(The following articles are reprinted with permission from the 2022 Advent booklet, A Christmas of Light and Peace, published by Unity. The booklet is available online at unity.org)


I am at peace with my home, my family, my friends, my coworkers, and everyone I meet as I go about my day. My peace comes from deep within. From the indwelling Holy Spirit, the Christ presence I am.

As I celebrate the season of Jesus’ birth, I recognize not only that I am the living, breathing Christ spirit here on earth, but also that everyone else is as well. As I honor the Christ spirit within every individual, the people with whom I interact feel the loving vibrations emanating from me.
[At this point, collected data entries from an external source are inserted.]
{"compound": "(O2)_S defect in isolated 1L 1T-HfS2", "method": "HSE06", "remark": "a lower bound, as the guest's own compounds aren't counted; not checked against measurements", "defect formation energy in the neutral charge state, Hf-rich limit, O2 gas as the O reservoir [eV]": -5.94, "defect formation energy in the neutral charge state, S-rich limit, O2 gas as the O reservoir [eV]": -3.28}
{"compound": "Se-site As in free-standing 2H-MoSe2 single layer", "method": "r²SCAN+rVV10", "remark": "a lower bound, as the guest's own compounds aren't counted; not checked against measurements", "defect formation energy in the neutral charge state, Mo-rich limit, elemental solid As reference [eV]": 0.74, "defect formation energy in the neutral charge state, Se-rich limit, elemental solid As reference [eV]": 1.76}
{"compound": "Mo-site Ni in free-standing 2H-MoS2 single layer", "method": "rev-vdW-DF2", "remark": "not checked against measurements", "formation energy in the neutral charge state with chemical potentials from fcc Ni and bcc Mo [eV]": 4.57}
{"compound": "Nb on Zr's site in free-standing monolayer 1T-ZrSe2", "method": "r²SCAN+rVV10", "remark": "not checked against measurements", "formation energy when neutral (from bcc Nb and hcp Zr) [eV]": 2.32}
{"compound": "free-standing 1T-PtS2 monolayer with P at the S site", "method": "r²SCAN+rVV10", "remark": "a lower bound, as the guest's own compounds aren't counted; not checked against measurements", "formation energy of the defect in its neutral state, Pt-rich, with P from black P [eV]": 0.58, "formation energy of the defect in its neutral state, S-rich, with P from black P [eV]": 1.13}
{"compound": "S-site Mn in free-standing 2H-WS2 single layer", "method": "HSE06", "remark": "a hybrid suits the metal reservoir poorly; a lower bound, as the guest's own compounds aren't counted; not checked against measurements", "neutral defect formation energy under W-rich conditions, with μ_Mn referenced to α-Mn [eV]": 1.55, "neutral defect formation energy under S-rich conditions, with μ_Mn referenced to α-Mn [eV]": 2.92}
{"compound": "C_Se defect in a free-standing InSe monolayer", "method": "HSE06", "remark": "a lower bound, as the guest's own compounds aren't counted; not checked against measurements", "formation energy of the neutral defect under In-rich conditions, with C from graphite [eV]": 3.83, "formation energy of the neutral defect under Se-rich conditions, with C from graphite [eV]": 5.12}
{"compound": "(NH)_Se defect in isolated 1L 1T-PtSe2", "method": "rev-vdW-DF2", "remark": "a lower bound, as the guest's own compounds aren't counted; not checked against measurements", "formation energy of the defect in its neutral state, Pt-rich, with N from N2 gas and H from H2 gas [eV]": 0.80, "formation energy of the defect in its neutral state, Se-rich, with N from N2 gas and H from H2 gas [eV]": 1.24}
{"compound": "single Sn-for-B substitution adjacent to adsorbed atomic hydrogen in a monolayer of hexagonal BN in vacuum", "method": "r²SCAN+rVV10", "remark": "depends on the cell's size; not checked against measurements", "formation energy when neutral (from α-Sn, H2 gas and α-B) [eV]": 4.19}
{"compound": "carbon substituting for sulfur in a free-standing 2H Janus MoSSe single layer", "method": "rev-vdW-DF2", "remark": "not checked against measurements", "formation energy when neutral (from graphite and α-S) [eV]": 3.72}
{"compound": "freestanding β-phase ZrNCl monolayer with one Zr atom replaced by N", "method": "r²SCAN+rVV10", "remark": "not checked against measurements", "formation energy when neutral (from N2 gas and hcp Zr) [eV]": 10.93}
{"compound": "free-standing 1T-SnS2 monolayer with Na at the Sn site", "method": "HSE06", "remark": "the same atoms are lower as another defect; not checked against measurements", "E_form (neutral, ref. bcc Na and α-Sn) [eV]": 2.04}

They in turn carry those vibrations of peace and love to everyone along their paths.

Even when events around me and news of the day do not reflect God’s love, I know that love is ever present and that through continuously sending out love to the world, the consciousness of the entire Universe is slowly changing from darkness to light. ~ Rev. Vernelle Nelson

 In The Revealing Word, Unity cofounder Charles Fillmore defines peace as “harmony and tranquility derived from awareness of the Christ consciousness.” A peacemaker can say peace to turbulent waves of thought and reduce all thoughts of strife, anger, and retaliation to peace and harmony. In everyday terms, we can declare peace in the external unless and until it is cultivated within. Peace begins with me. ~ Rev. Karen Shepherd

Hope and Faith

This time of year, I find myself reflecting on Christmases past. I remember one year asking for what I considered the most prized of all gifts: an air hockey table. This thing had it all! It was a single-player version with lights, bells, and everything a 7-year old cold ever want!

I also recall how tough things were financially. My father had left the ministry to become an insurance salesperson. My mother worked as a nursing assistant in a senior care facility. But as a child, I did not understand our financial woes—I simply knew what I wanted. I hoped and wished as every child does. I had faith that my parents would not forget my request and reminded God of that faith in my bedtime prayers.

When I woke up Christmas morning and saw the giant box labeled with my name, I jumped for joy! I threw my arms around my dad and mom, thanking them for the best gift ever. And like a child, I thought I had never felt so loved.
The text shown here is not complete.